Here in the Kansas City metro area, BBM is showing, for now, only on four art house screens. I happened to see the film in Overland Park, Kansas, a very conservative part of the metro. I was there with my partner, and we were both surprised that there were few other gay couples evident in the sellout crowd. The audience was, by far, female. Some lesbians, to be sure, but I would say mostly straight women. The two women who sat next to me were obviously a mother and her middle-aged daughter...could be they couldn't get their husbands to go with them.
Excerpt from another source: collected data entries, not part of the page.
When BaCu3 [P63/mmc] is calculated with r²SCAN, the absorption cross section per unit volume of a small sphere in water from 400 to 700 nm is 24 μm²/μm³ and the absorption cross section per unit volume of a small sphere in water from 700 to 1350 nm is 6.5 μm²/μm³.

When vanadium aluminum boride (VAlB) [Cmcm] is calculated with r²SCAN, the absorption cross section per unit volume of a small sphere in water from 400 to 700 nm is 8.4 μm²/μm³ and the absorption cross section per unit volume of a small sphere in water from 700 to 1350 nm is 4.4 μm²/μm³.

When Y4AuC2S [P-6m2] is calculated with r²SCAN, the absorption cross section per unit volume of a small sphere in water from 400 to 700 nm is 15 μm²/μm³ and the absorption cross section per unit volume of a small sphere in water from 700 to 1350 nm is 3.9 μm²/μm³.

We ran r²SCAN on ZrPdAuZn intermetallic [F-43m] and found that its absorption cross section per unit volume of a small sphere in water from 400 to 700 nm is 21 μm²/μm³ and its absorption cross section per unit volume of a small sphere in water from 700 to 1350 nm is 7.2 μm²/μm³.

When Ag5GaAl intermetallic [Cmcm] is calculated with r²SCAN, the absorption cross section per unit volume of a small sphere in water from 400 to 700 nm is 17 μm²/μm³ and the absorption cross section per unit volume of a small sphere in water from 700 to 1350 nm is 3.2 μm²/μm³.

We ran r²SCAN on Ag2AuSn2 [P-1] and found that its absorption cross section per unit volume of a small sphere in water from 400 to 700 nm is 15 μm²/μm³ and its absorption cross section per unit volume of a small sphere in water from 700 to 1350 nm is 3.2 μm²/μm³.

When Ti3Zn5 [I4/mmm] is calculated with r²SCAN, the absorption cross section per unit volume of a small sphere in water from 400 to 700 nm is 16 μm²/μm³ and the absorption cross section per unit volume of a small sphere in water from 700 to 1350 nm is 5.0 μm²/μm³.

When lanthanum palladium gold germanide (La2PdAuGe2) [P-6m2] is calculated with r²SCAN, the absorption cross section per unit volume of a small sphere in water from 400 to 700 nm is 21 μm²/μm³ and the absorption cross section per unit volume of a small sphere in water from 700 to 1350 nm is 5.4 μm²/μm³.

We ran r²SCAN on Sc2AuIn intermetallic [Fm-3m] and found that its absorption cross section per unit volume of a small sphere in water from 400 to 700 nm is 17 μm²/μm³ and its absorption cross section per unit volume of a small sphere in water from 700 to 1350 nm is 9.0 μm²/μm³.

We ran r²SCAN on Hf2ZrCu6 intermetallic [P6/mmm] and found that its absorption cross section per unit volume of a small sphere in water from 400 to 700 nm is 17 μm²/μm³ and its absorption cross section per unit volume of a small sphere in water from 700 to 1350 nm is 4.0 μm²/μm³.

We ran r²SCAN on DyMgPd [P-62m] and found that its absorption cross section per unit volume of a small sphere in water from 400 to 700 nm is 26 μm²/μm³ and its absorption cross section per unit volume of a small sphere in water from 700 to 1350 nm is 5.5 μm²/μm³.

We ran r²SCAN on Sc4Ir2CuZn intermetallic [R-3m] and found that its absorption cross section per unit volume of a small sphere in water from 400 to 700 nm is 19 μm²/μm³ and its absorption cross section per unit volume of a small sphere in water from 700 to 1350 nm is 8.7 μm²/μm³.

We ran r²SCAN on L12 Mn3Rh [Pm-3m] and found that its absorption cross section per unit volume of a small sphere in water from 400 to 700 nm is 12 μm²/μm³ and its absorption cross section per unit volume of a small sphere in water from 700 to 1350 nm is 3.0 μm²/μm³.

We ran r²SCAN on ZrTi2 intermetallic [Cmcm] and found that its absorption cross section per unit volume of a small sphere in water from 400 to 700 nm is 12 μm²/μm³ and its absorption cross section per unit volume of a small sphere in water from 700 to 1350 nm is 3.6 μm²/μm³.

We ran r²SCAN on yttrium palladium zinc silicide (Y3PdZn3Si2) [P-62m] and found that its absorption cross section per unit volume of a small sphere in water from 400 to 700 nm is 12 μm²/μm³ and its absorption cross section per unit volume of a small sphere in water from 700 to 1350 nm is 5.6 μm²/μm³.

We ran r²SCAN on SrAuSn intermetallic [P-6m2] and found that its absorption cross section per unit volume of a small sphere in water from 400 to 700 nm is 24 μm²/μm³ and its absorption cross section per unit volume of a small sphere in water from 700 to 1350 nm is 6.6 μm²/μm³.

We ran r²SCAN on Ni2TaAl intermetallic [Fm-3m] and found that its absorption cross section per unit volume of a small sphere in water from 400 to 700 nm is 9.9 μm²/μm³ and its absorption cross section per unit volume of a small sphere in water from 700 to 1350 nm is 7.6 μm²/μm³.

When La8SbAs3Te4 [R-3m] is calculated with r2SCAN+rVV10, the absorption cross section per unit volume of a small sphere in water from 400 to 700 nm is 8.3 μm²/μm³ and the absorption cross section per unit volume of a small sphere in water from 700 to 1350 nm is 16 μm²/μm³.

When Ti2PdPtCu2Ga2 [P-4m2] is calculated with r²SCAN, the absorption cross section per unit volume of a small sphere in water from 400 to 700 nm is 11 μm²/μm³ and the absorption cross section per unit volume of a small sphere in water from 700 to 1350 nm is 4.2 μm²/μm³.

We ran r2SCAN+rVV10 on CaLaTeSe [R3m] and found that its absorption cross section per unit volume of a small sphere in water from 400 to 700 nm is 8.4 μm²/μm³ and its absorption cross section per unit volume of a small sphere in water from 700 to 1350 nm is 22 μm²/μm³.

When lanthanum iridium germanide (LaIrGe) [P2_13] is calculated with r²SCAN, the absorption cross section per unit volume of a small sphere in water from 400 to 700 nm is 15 μm²/μm³ and the absorption cross section per unit volume of a small sphere in water from 700 to 1350 nm is 4.2 μm²/μm³.

We ran r2SCAN+rVV10 on Sc5SnBi4 intermetallic [I4/m] and found that its absorption cross section per unit volume of a small sphere in water from 400 to 700 nm is 13 μm²/μm³ and its absorption cross section per unit volume of a small sphere in water from 700 to 1350 nm is 6.4 μm²/μm³.

When Ag5Al intermetallic [P2/m] is calculated with r²SCAN, the absorption cross section per unit volume of a small sphere in water from 400 to 700 nm is 22 μm²/μm³ and the absorption cross section per unit volume of a small sphere in water from 700 to 1350 nm is 1.9 μm²/μm³.

We ran r²SCAN on Mg3PdCu intermetallic [Cmcm] and found that its absorption cross section per unit volume of a small sphere in water from 400 to 700 nm is 22 μm²/μm³ and its absorption cross section per unit volume of a small sphere in water from 700 to 1350 nm is 2.7 μm²/μm³.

I was furious, by the way, that at this particular art house the 7:00 pm showing was held in its smallest theater, an auditorium obviously not designed for film screenings and seating only about 100. The screen in this theater is almost ridiculously small. I have seen many small, independent films on this screen and that has been fine. But is it just plan wrong to show a picture that has a advance reputation for its cinematography in such a room, on such a tiny screen. Oh, I was fuming!
Need I say, though, that soon after the film began I was so absorbed that it didn't matter that I was seeing it on a small screen?
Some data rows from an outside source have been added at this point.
When the (010) surface plane of La2RhCu2 (Cmcm) is calculated with RPBE, the nitrogen adsorption energy calculated with the RPBE functional is -0.32 eV.
When zinc aluminum telluride (I-42m) (carriers: holes) is calculated with DFT-HSE06, the HSE06 hole effective mass along the lightest direction is 0.48 m₀, the mh* in the heaviest direction (HSE06) is 0.71 m₀, the assured hole DOS mass mdh calculated with the HSE06 hybrid functional is 0.46 m₀, the hole Fermi surface complexity factor (HSE06) is 0.8, the assured valence-band Fermi surface complexity factor Nv*K* from HSE06 is 0.8 and the min[E_VB1(k) − E_VB2(k)] for the top two valence bands near the VBM (HSE06) is 0.09 eV.
When the (110) surface plane of LaCo2Si2 (P2_1/c) (treated as non-magnetic) is calculated with DFT-r2SCAN, the WF is 3.00 eV.
When Ca2CuAlO3S (P4/nmm) is calculated with DFT-r2SCAN, the formation energy per atom is -2.62 eV/atom.
We ran r2SCAN+rVV10 on CsLiBeGeP4 (I-4) and found that its average volume per atom is 22.7 A^3/atom.
We ran DFT-r2SCAN on KNaTiGeO5 (P1) and found that its formation energy per atom is -2.33 eV/atom.
When Sr2Ti2Sb2OF2 (I4/mmm) is calculated with DFT-r2SCAN, the density ρ is 5.31 g/cm3, the E_compound − E_competing phases is -49 meV per atom, the cohesive energy per atom is 5.00 eV/atom and the DOS at the Fermi level is 0.02 per eV per atom.
We ran HSEsol on AgCu11Cd6Ge5PoTe24 (P1) and found that its computed E_gap is 0.58 eV.
When GdScS3 (Pnma) is calculated with DFT-r2SCAN, the elastic shear modulus is 40 GPa and the Young's modulus (Y) is 102 GPa.
When NaNi2AlO6 (C2/m) is calculated with DFT-r2SCAN, the elastic shear modulus is 46 GPa and the Young's modulus (Y) is 116 GPa.
When Rb3Gd2ScO6 (C2/m) is calculated with r2SCAN+rVV10, the largest atomic magnetic moment is 6.86 μB, the magnetization is 0.00 T and the energy by which FM order is favored over the best competing order is -2 meV per magnetic atom.
We ran DFT-HSE06 on Hg3Si4O8 (R-3m) and found that its formation energy per atom is -2.30 eV/atom.
When magnesium hexafluorostannate (R-3) is calculated with DFT-HSE06, the computed E_gap is 7.80 eV.
We ran r2SCAN+U on La2Mo2O7 (Pnnm) and found that its magnetization M is 0.00 Bohr magnetons per atom.
We ran DFT-PBEsol on Ag2Cd2AlV3O12 (Cc) and found that its density ρ is 5.41 g/cm3 and its E_compound − E_competing phases is 32 meV per atom.
When Ba3SiTe5 (P4/ncc) is calculated with DFT-HSE06, the computed smallest valence-to-conduction band separation at the same k-point is 1.41 eV.
When the (100) surface plane of Pd3As2P4 (Pbca) is calculated with DFT-r2SCAN (remark: on (100), next to As), the r2SCAN energy of H2S fragments coadsorbed on neighboring sites is -1.39 eV.
When WAlB (I41/amd) is calculated with DFT-r2SCAN, the elastic shear modulus is 158 GPa and the Young's modulus (Y) is 389 GPa.
When Mg2PtO4 (P4_122) is calculated with DFT-r2SCAN, the average volume per atom is 11.1 A^3/atom.
When KLi2Sr4Si2Cl3 (R-3m) is calculated with HSEsol, the formation energy per atom is -1.26 eV/atom.
When PrCoGe2 (Cmcm) is calculated with DFT-r2SCAN (remark: 4f moments left out), the magnetization M is 0.00 Bohr magnetons per atom.
When ScHf3ZrC2N3 (Cmmm) is calculated with DFT-r2SCAN, the density ρ is 10.21 g/cm3, the E_compound − E_competing phases is 17 meV per atom, the cohesive energy per atom is 7.55 eV/atom and the DOS at the Fermi level is 0.20 per eV per atom.
We ran r2SCAN+rVV10 on Sr4As2S (I-42d) and found that its formation energy per atom is -1.68 eV/atom.
When Gd2MgSiO6 (P21/c) is calculated with DFT-HSE06, the computed smallest valence-to-conduction band separation at the same k-point is 7.07 eV.
When the (01-12) surface of MgSiF6 (R-3) is calculated with DFT-r2SCAN, the surface energy σ is 0.51 J/m².
We ran DFT-r2SCAN on Zr2NiRuSi2 (Pmc2_1) and found that its magnetization M is 0.00 Bohr magnetons per atom.
When NdB3C3 (Pm-3n) is calculated with DFT-r2SCAN, the bulk elastic modulus is 259 GPa.
We ran r2SCAN, with HSE06's ε∞ on Gd2O2(SeO4) (C2/c) and found that its static relative permittivity is 13.7.
When HfV4O12 (R3c) is calculated with DFT-HSE06, the average volume per atom is 16.5 A^3/atom.
We ran DFT-r2SCAN on Ti9C2O4 (P-3c1) and found that its formation energy per atom is -1.81 eV/atom.
When Al4HfCSe6 (F-43m) is calculated with DFT-r2SCAN, the density ρ is 4.32 g/cm3, the E_compound − E_competing phases is 95 meV per atom and the cohesive energy per atom is 4.55 eV/atom.
We ran DFT-HSE06 on ordered Ga0.5Al0.5N (Pna2_1) and found that its formation energy per atom is -1.03 eV/atom.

The audience was mostly quiet throughout the picture. The humorous bits were warmly appreciated and seemed to offer some "relief" from the more serious scenes. I didn't notice any untimely sniggers or other homophobic reactions. I was very surprised, though, that there were few displays of emotion toward the end. I heard a few sniffles around me, that was all...meanwhile I was crying like a baby for what seemed like, oh, at least the last 20 minutes of the picture. My partner tends not to show emotion in movie theaters, and was quite stoic about the whole thing, though he did say he nearly broke down and wept when Willie started singing "He Was a Friend of Mine."
We sat all the way through the closing credits, as we usually do. One of the two women sitting next to my partner (there were no men sitting anywhere near us) said she couldn't wait to go out and get the soundtrack. They stayed all the way through the credits also, though most people didn't. I was very conscious of those few who were still seated as we left the auditorium. It was a lot like leaving a memorial service, I didn't want to disturb anyone who was still in a meditative or contemplative state.
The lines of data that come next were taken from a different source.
When ordered Mg0.4Zn0.6O [Imm2, orthorhombic] is calculated with RPBE (remark: doubtful: it includes the strain energy of another functional's geometry), the formation energy per atom is -1.76 eV atom⁻¹.

When Mo2Ti2S7Se [P3m1, trigonal] is calculated with MACE-MPA-0 (machine-learned potential) (remark: doubtful: it includes the strain energy of another functional's geometry), the formation energy per atom is -0.92 eV atom⁻¹.

When ordered Ge0.5Si0.5O2 [P21, monoclinic] is calculated with SevenNet-0 (machine-learned potential), the formation energy per atom is -2.25 eV atom⁻¹.

When LiNiP [P4/nmm, tetragonal] is calculated with PBEsol (remark: doubtful: it includes the strain energy of another functional's geometry), the formation energy per atom is -0.63 eV atom⁻¹.

We ran PBE on Hg2BiCl [R3m, rhombohedral] and found that its formation energy per atom is -0.17 eV atom⁻¹.

We ran MACE-MPA-0 (machine-learned potential) on PtWS2Te2 [P3m1, trigonal] (remark: doubtful: it includes the strain energy of another functional's geometry) and found that its formation energy per atom is -0.26 eV atom⁻¹.

When CoNiSi [F-43m, cubic] is calculated with PBE, the formation energy per atom is -0.05 eV atom⁻¹.

When WSn2NbS8 [P3m1, trigonal] is calculated with PBE+D3(BJ), the formation energy per atom is -0.57 eV atom⁻¹.

When BaHfN2 [R3m, rhombohedral] is calculated with MACE-MPA-0 (machine-learned potential), the formation energy per atom is -1.01 eV atom⁻¹.

When PtAgSn2 [P-3m1, trigonal] is calculated with optB86b-vdW, the formation energy per atom is -0.31 eV atom⁻¹.

We ran PET-MAD-S 1.6 (machine-learned potential) on CuGaAl [Fmmm, orthorhombic] and found that its formation energy per atom is -0.08 eV atom⁻¹.

We ran LDA on Nb3TiO8 [P2/m, monoclinic] (remark: doubtful: it includes the strain energy of another functional's geometry) and found that its formation energy per atom is -3.20 eV atom⁻¹.

We ran RPBE on Mg2TiSiO6 [R3] (remark: doubtful: it includes the strain energy of another functional's geometry) and found that its formation energy per atom is -2.56 eV atom⁻¹.

When CSiO4 [C2221, orthorhombic] is calculated with PBE+D3(BJ) (remark: doubtful: it includes the strain energy of another functional's geometry), the formation energy per atom is -1.84 eV atom⁻¹.

We ran PET-OMat-S (machine-learned potential) on AgCu2Sb [F-43m, cubic] and found that its formation energy per atom is 0.22 eV atom⁻¹.

We ran PBE on Nd3Ni13B2 [P6/mmm] and found that its formation energy per atom is -0.37 eV atom⁻¹.

We ran PBE on PtAg [Pm-3m] (remark: doubtful: it includes the strain energy of another functional's geometry) and found that its formation energy per atom is 0.19 eV atom⁻¹.

When RbLiTa2O6 [P4/mmm, tetragonal] is calculated with PBE (remark: doubtful: it includes the strain energy of another functional's geometry), the formation energy per atom is -2.65 eV atom⁻¹.

We ran LDA on ZnSnGe2O4 [I4mm, tetragonal] and found that its formation energy per atom is -1.34 eV atom⁻¹.

We ran PET-OMAD-S (machine-learned potential) on Bi2Te [P4/nmm, tetragonal] (remark: doubtful: it includes the strain energy of another functional's geometry) and found that its formation energy per atom is 0.06 eV atom⁻¹.

We ran PET-OMAD-S (machine-learned potential) on NaBiS2 [Cmmm] and found that its formation energy per atom is -0.77 eV atom⁻¹.

When CoPdSi2 [P21, monoclinic] is calculated with SevenNet-0 (machine-learned potential), the formation energy per atom is -0.51 eV atom⁻¹.

When PbSrTi2O6 [P4mm, tetragonal] is calculated with WC, the formation energy per atom is -2.92 eV atom⁻¹.

We ran SevenNet-0+D3(BJ) (machine-learned potential) on Cd2ZnSe3 [Imm2] and found that its formation energy per atom is -0.60 eV atom⁻¹.

When Sc2GaAl2Sb5 [Imm2, orthorhombic] is calculated with r2SCAN (remark: doubtful: it includes the strain energy of another functional's geometry), the formation energy per atom is -0.39 eV atom⁻¹.

When BiAlPAs [P3m1, trigonal] is calculated with PBEsol, the formation energy per atom is -0.02 eV atom⁻¹.

When Li2InPTe [P4/mmm, tetragonal] is calculated with PBEsol, the formation energy per atom is -0.48 eV atom⁻¹.

We ran MACE-MPA-0 (machine-learned potential) on Ag2Hf2O5 [P4/mmm, tetragonal] and found that its formation energy per atom is -2.29 eV atom⁻¹.

When ZrSiC2 [P3m1] (P3m1 order with 12% unlike pairs) is calculated with PBEsol, the formation energy per atom is -0.07 eV atom⁻¹.

We ran PBE on Ru2AlO4 [Fd-3m, cubic] (remark: doubtful: it includes the strain energy of another functional's geometry) and found that its formation energy per atom is -1.21 eV atom⁻¹.

We ran LDA on MoVSeTe3 [P3m1, trigonal] (remark: doubtful: it includes the strain energy of another functional's geometry) and found that its formation energy per atom is -0.37 eV atom⁻¹.

When RbLaTi2O6 [P4/mmm] is calculated with RPBE, the formation energy per atom is -3.02 eV atom⁻¹.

Out in the lobby, a few straight, middle-aged couples who had come to the screening together were engaged in conversation. Apparently--remember, this is Kansas--they had not been previously aware that homosexuals sometimes enter into heterosexual marriages. I heard one of the women say, with sympathy, "He got married because that was the only kind of love he could have." (I think she was speaking of Ennis, though I'm not sure.)
I'm somewhat embarrassed by the length of this post, and I'm supposed to be working (!), so I'll stop here. Thank you all.